[Marxism] Fwd: After a major flap, history's premier journal announces series of changes aimed at diversifying viewpoints and contributors

Louis Proyect lnp3 at panix.com
Wed Jan 31 06:00:05 MST 2018

The typically tame world of academic publishing got heated last year, as 
several journals took flak for editorial decisions about content 
regarding historically marginalized groups. Now one of those journals 
has a plan to “transform.”

“I have no illusions about what an enormous challenge this will be, and 
I fully expect it will make people unhappy on both sides of the 
barricades,” said Alex Lichtenstein, professor of history at Indiana 
University at Bloomington and editor of American Historical Review, in a 
new column announcing changes to the journal.
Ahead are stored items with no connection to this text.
Computed values

orthorhombic IrSn [Cmcm, No. 63]
functional: r²SCAN
unit-cell parameter a: 3.999 Å
length of lattice vector b: 6.911 Å
c: 5.641 Å
volumetric mass density: 13.25 g/cm3
mean nearest-neighbour distance: 2.703 Å
average distance between Sn and its 6 nearest neighbours: 2.703 Å

tetragonal Ce2Ni5C3 [P4/mbm, No. 127], point defect Si_C (7-fold site), 1 of 12 replaced
functional: r²SCAN
remark: doubtful
DOS within ~0.4 eV of EF: 0.690 states/eV per atom
spin polarisation near the Fermi level: -0.31 %
net μ_spin per cell: 0.400 μ_B
largest single-site spin moment (m_max): 0.777 μ_B

monoclinic MgPb3S4 [C2/m, No. 12]
functional: LDA
calculated E_LUMO − E_HOMO: 0.000 eV

HfSeTe [F-43m], (100) surface, 9.7 Å film
functional: MS-PBEl
IP: 4.93 eV

TiRu3RhAl3 [P4mm], (110) surface, 10.6 Å film
functional: r²SCAN
WF: 4.66 eV

monoclinic SnGe4Si [Pm, No. 6], point defect Si_Sn^{0} (next to 4 Ge), 24-atom supercell, referenced to the pure elements
functional: BEEF-vdW
remark: doubtful: it includes the strain energy of another functional's geometry
E_f: -0.32 eV

orthorhombic Sc2Pt2Ga [Immm, No. 71]
functional: HSE06
DOS within ~0.2 eV of EF: 0.383 states/eV per atom

triclinic potassium hydrogen selenite (KHSeO3) [P-1, No. 2]
functional: HSE06
V/N: 15.0 Å³/atom

ZrMoO4 [Cmmm]
functional: r²SCAN
ΔEf: -2.79 eV/atom

monoclinic Ba2Pd5B4 [C2/m, No. 12], point defect Ga_B (9-fold site), 1 of 12 replaced
functional: r²SCAN
unit-cell parameter a: 10.57 Å
length of lattice vector b: 5.649 Å
c: 7.756 Å
mean dopant-site bond length (CN = 2): 2.099 Å
change in cell volume per atom: 2.655 %

IrMoO5 [Amm2], Al substituting for Ir, 1 in 4
functional: MS-PBEl
remark: doubtful
DOS within ~0.4 eV of EF: 0.310 states/eV per atom

LaIrAs2 [R-3m], neutral Ir vacancy, 32-atom cell, from the pure elements
functional: PBEsol
E_f: 2.88 eV

velikite (Cu2HgSnS4), point defect Al_Cu, 1 of 8 replaced
functional: HSE06
remark: doubtful
calculated largest eigenvalue gap in the neighborhood of the Fermi level: 0.495 eV
measured: undoped Cu2HgSnS4 (I-42m): band gap = 0.9 eV (powder, diffuse reflectance)

orthorhombic BaCoSi2(100) surface [Pmmn, No. 59], 9.7 Å thin film
functional: HSE06
remark: doubtful: it includes the strain energy of another functional's geometry
specific surface energy: 1.06 J/m^2

triclinic Ga5AlP5As [P1, No. 1], point defect P_Ga^{0} (site 4 of 5), 24-atom supercell
functional: MGGAC
calculated largest eigenvalue gap in the neighborhood of the Fermi level: 0.833 eV
calculated E_LUMO − E_HOMO: 0.000 eV

rhombohedral SnGe3Si [R3m, No. 160]
functional: r²SCAN+rVV10
DOS within ~0.4 eV of EF: 0.046 states/eV per atom

Ba2TmCu3O6 [P4/mmm]
functional: HSE06
largest single-site spin moment (m_max): 1.987 μ_B

tetragonal Fe2Pd3Au(110) surface [P4/mmm, No. 123], 3.9 Å thin film
functional: PET-OMat-S (machine-learned potential)
specific surface energy: 1.57 J/m^2

monoclinic Y2PbTe4 [C2/m, No. 12]
functional: BEEF-vdW
electron effective mass: 0.29 m₀

Mo2CuAl9 [P312], neutral Cu-on-Mo antisite (next to 12 Al), 36-atom cell
functional: r²SCAN+rVV10
DOS within ~0.4 eV of EF: 0.378 states/eV per atom

tetragonal Ta4Nb(001) surface [I4/m, No. 87], 8.2 Å thin film
functional: HISS
WF: 3.65 eV

monoclinic Cu2HgSiS2Te2 [C2, No. 5]
functional: HSE06
calculated largest eigenvalue gap in the neighborhood of the Fermi level: 1.095 eV
calculated E_LUMO − E_HOMO: 1.095 eV

monoclinic Y3Ag3Ga8 [C2/m, No. 12], point defect Sc_Y (17-fold site), 1 of 6 replaced
functional: r²SCAN
ΔE_sub: 0.56 eV

orthorhombic cesium lead tribromide (CsPbBr3) [Cmcm, No. 63]
functional: r²SCAN
B0: 17 GPa
measured: CsPbBr3 (Pnma): bulk modulus = 15.5 GPa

While there “will be failures and limitations, and the pace of change 
may not satisfy everyone,” he wrote, “my fervent hope is that by the 
time my editorship ends in August 2021, I will have set the journal on 
an irrevocable course of change.”

The American Historical Review, the academic publication of the American 
Historical Association, is one of the discipline’s most revered 
periodicals, publishing work across subfields. But it made -- in the 
eyes of many critics -- a major blunder in early 2017 in asking a 
scholar who has expressed arguably racist views to review a book on 
inequality and urban education.

In that review, Raymond Wolters, professor emeritus of history at the 
University of Delaware, both praised and criticized the book in 
question, Making the Unequal Metropolis: School Desegregation and Its 
Limits. Specifically, Wolters said that author Ansley T. Erickson, 
assistant professor of history and education at Teachers College of 
Columbia University, had done her research but challenged her argument 
for metropolitan busing programs to promote racial integration in schools.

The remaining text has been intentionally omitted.